- _TEXT_
● ● ● ● ●

Supervised Laplacian Eigenmap: The supervised Laplacian Eigenmap is similar to the Laplacian Eigenmap, with the difference that the weight matrix is computed using the class label, many approaches were proposed [22, 8, 25]. We choose a simple approach that changes the weight matrix to $W_{s}$ , and the rest of the algorithm is the same.

Supervised LLE: There are multiple variants of LLE that uses the class label to improve the performance of the method, e.g., Supervised LLE (SLLE), probabilistic SLLE [33], supervised guided LLE using HSIC [1], enhanced SLLE [31]…, the general strategy is to incorporate the class label either in computing the distance matrix, the weight matrix, or in the objective function [10]. We choose the simplest which is the first strategy; By changing the distance matrix by adding term that increases the inter-class and decreases the intra-class variance. The rest of the steps are the same as the unsupervised LLE.

● ● ● ● ●

According to the text on supervised Laplacian Eigenmap and supervised LLE, what is used to compute the weight matrix in the supervised Laplacian Eigenmap? Please answer in a few words.

● ● ● ● ●

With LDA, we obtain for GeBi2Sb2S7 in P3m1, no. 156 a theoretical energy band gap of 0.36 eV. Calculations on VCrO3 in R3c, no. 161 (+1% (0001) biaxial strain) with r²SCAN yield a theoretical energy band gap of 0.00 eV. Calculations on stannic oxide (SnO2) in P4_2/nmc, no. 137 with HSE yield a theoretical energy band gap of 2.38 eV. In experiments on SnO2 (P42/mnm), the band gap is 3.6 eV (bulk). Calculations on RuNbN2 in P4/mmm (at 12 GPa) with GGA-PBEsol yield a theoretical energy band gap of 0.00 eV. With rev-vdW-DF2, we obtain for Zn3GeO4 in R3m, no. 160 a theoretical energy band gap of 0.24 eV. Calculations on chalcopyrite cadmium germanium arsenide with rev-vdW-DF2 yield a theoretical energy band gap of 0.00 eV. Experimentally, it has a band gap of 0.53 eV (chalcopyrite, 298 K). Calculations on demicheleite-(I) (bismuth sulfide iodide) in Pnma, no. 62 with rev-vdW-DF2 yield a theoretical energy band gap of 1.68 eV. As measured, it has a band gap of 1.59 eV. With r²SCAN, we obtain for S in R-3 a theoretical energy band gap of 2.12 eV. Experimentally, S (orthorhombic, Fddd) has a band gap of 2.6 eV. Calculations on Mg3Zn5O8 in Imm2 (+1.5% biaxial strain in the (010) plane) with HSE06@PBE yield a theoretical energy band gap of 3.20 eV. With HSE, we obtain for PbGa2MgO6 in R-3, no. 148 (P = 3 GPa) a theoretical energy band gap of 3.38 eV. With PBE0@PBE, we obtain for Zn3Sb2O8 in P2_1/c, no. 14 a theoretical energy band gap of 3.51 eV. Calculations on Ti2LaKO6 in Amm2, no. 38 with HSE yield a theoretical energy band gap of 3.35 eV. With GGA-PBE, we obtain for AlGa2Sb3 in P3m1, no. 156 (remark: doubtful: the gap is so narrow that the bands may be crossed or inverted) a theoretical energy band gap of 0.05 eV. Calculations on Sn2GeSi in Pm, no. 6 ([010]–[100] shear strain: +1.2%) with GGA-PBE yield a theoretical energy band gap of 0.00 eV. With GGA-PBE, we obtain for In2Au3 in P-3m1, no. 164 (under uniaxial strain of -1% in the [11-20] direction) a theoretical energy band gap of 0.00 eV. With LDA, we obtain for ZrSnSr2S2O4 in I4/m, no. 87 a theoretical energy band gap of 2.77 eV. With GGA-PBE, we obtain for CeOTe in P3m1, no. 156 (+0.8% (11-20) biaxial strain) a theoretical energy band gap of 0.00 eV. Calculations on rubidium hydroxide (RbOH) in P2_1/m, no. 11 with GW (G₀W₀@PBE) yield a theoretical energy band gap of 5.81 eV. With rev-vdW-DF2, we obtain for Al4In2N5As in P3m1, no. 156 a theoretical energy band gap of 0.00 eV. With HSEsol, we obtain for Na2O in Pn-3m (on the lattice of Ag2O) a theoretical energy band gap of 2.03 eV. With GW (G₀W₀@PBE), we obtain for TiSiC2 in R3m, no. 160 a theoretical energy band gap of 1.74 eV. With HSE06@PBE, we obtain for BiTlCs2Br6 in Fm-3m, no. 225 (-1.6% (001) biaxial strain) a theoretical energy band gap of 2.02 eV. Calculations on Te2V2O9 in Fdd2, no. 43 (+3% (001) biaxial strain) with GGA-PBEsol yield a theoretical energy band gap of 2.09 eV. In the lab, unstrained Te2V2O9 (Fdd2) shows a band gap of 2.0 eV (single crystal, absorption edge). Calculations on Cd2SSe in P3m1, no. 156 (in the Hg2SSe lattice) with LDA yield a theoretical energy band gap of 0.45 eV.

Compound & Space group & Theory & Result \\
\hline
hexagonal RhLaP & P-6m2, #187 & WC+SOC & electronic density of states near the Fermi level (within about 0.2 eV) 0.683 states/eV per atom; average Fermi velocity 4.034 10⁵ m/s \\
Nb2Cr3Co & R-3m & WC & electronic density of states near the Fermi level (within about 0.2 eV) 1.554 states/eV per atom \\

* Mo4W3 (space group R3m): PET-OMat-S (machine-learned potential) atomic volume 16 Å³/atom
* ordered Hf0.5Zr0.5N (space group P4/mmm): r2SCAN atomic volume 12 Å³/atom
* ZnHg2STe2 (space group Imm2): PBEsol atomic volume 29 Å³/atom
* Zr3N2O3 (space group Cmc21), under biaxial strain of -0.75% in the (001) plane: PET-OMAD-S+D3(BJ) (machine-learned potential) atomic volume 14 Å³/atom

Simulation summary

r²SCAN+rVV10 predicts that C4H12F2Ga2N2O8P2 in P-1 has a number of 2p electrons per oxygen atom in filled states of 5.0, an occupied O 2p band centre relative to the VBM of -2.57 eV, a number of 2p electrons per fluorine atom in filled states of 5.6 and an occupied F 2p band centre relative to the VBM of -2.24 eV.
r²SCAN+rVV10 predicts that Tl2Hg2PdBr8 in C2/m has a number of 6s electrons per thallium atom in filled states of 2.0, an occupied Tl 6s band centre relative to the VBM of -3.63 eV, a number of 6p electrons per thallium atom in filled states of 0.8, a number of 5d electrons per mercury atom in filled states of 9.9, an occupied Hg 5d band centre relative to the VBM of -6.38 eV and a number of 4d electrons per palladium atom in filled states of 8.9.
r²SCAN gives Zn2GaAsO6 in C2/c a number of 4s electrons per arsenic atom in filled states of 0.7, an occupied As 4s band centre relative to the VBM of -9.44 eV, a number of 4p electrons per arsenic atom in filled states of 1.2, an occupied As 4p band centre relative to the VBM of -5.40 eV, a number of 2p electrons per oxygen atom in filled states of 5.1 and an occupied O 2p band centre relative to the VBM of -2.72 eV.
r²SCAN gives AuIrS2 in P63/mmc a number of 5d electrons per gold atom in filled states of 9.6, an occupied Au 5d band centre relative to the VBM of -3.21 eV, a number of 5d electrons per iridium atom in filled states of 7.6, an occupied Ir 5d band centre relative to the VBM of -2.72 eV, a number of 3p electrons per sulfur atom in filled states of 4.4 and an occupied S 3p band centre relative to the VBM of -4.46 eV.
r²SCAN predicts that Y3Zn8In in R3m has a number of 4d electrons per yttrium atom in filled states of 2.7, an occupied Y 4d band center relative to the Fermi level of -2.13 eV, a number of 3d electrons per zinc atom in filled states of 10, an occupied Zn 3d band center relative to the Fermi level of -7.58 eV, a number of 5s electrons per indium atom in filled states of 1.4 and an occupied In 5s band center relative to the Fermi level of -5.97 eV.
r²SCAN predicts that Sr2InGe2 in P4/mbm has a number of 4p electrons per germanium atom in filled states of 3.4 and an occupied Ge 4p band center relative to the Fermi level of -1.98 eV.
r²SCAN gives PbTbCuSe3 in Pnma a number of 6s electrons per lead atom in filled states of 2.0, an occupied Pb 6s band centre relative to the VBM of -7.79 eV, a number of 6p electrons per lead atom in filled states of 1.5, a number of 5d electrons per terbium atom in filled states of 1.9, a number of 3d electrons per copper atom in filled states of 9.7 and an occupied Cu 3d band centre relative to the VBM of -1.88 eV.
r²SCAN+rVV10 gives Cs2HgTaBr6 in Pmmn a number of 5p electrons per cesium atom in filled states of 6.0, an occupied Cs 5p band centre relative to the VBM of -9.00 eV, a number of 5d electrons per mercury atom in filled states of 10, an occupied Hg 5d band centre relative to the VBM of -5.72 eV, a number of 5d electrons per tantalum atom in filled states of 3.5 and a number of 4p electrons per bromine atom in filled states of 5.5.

● ● ● ● ●

- _OUTPUT FOR THIS EXERCISE_
The class label.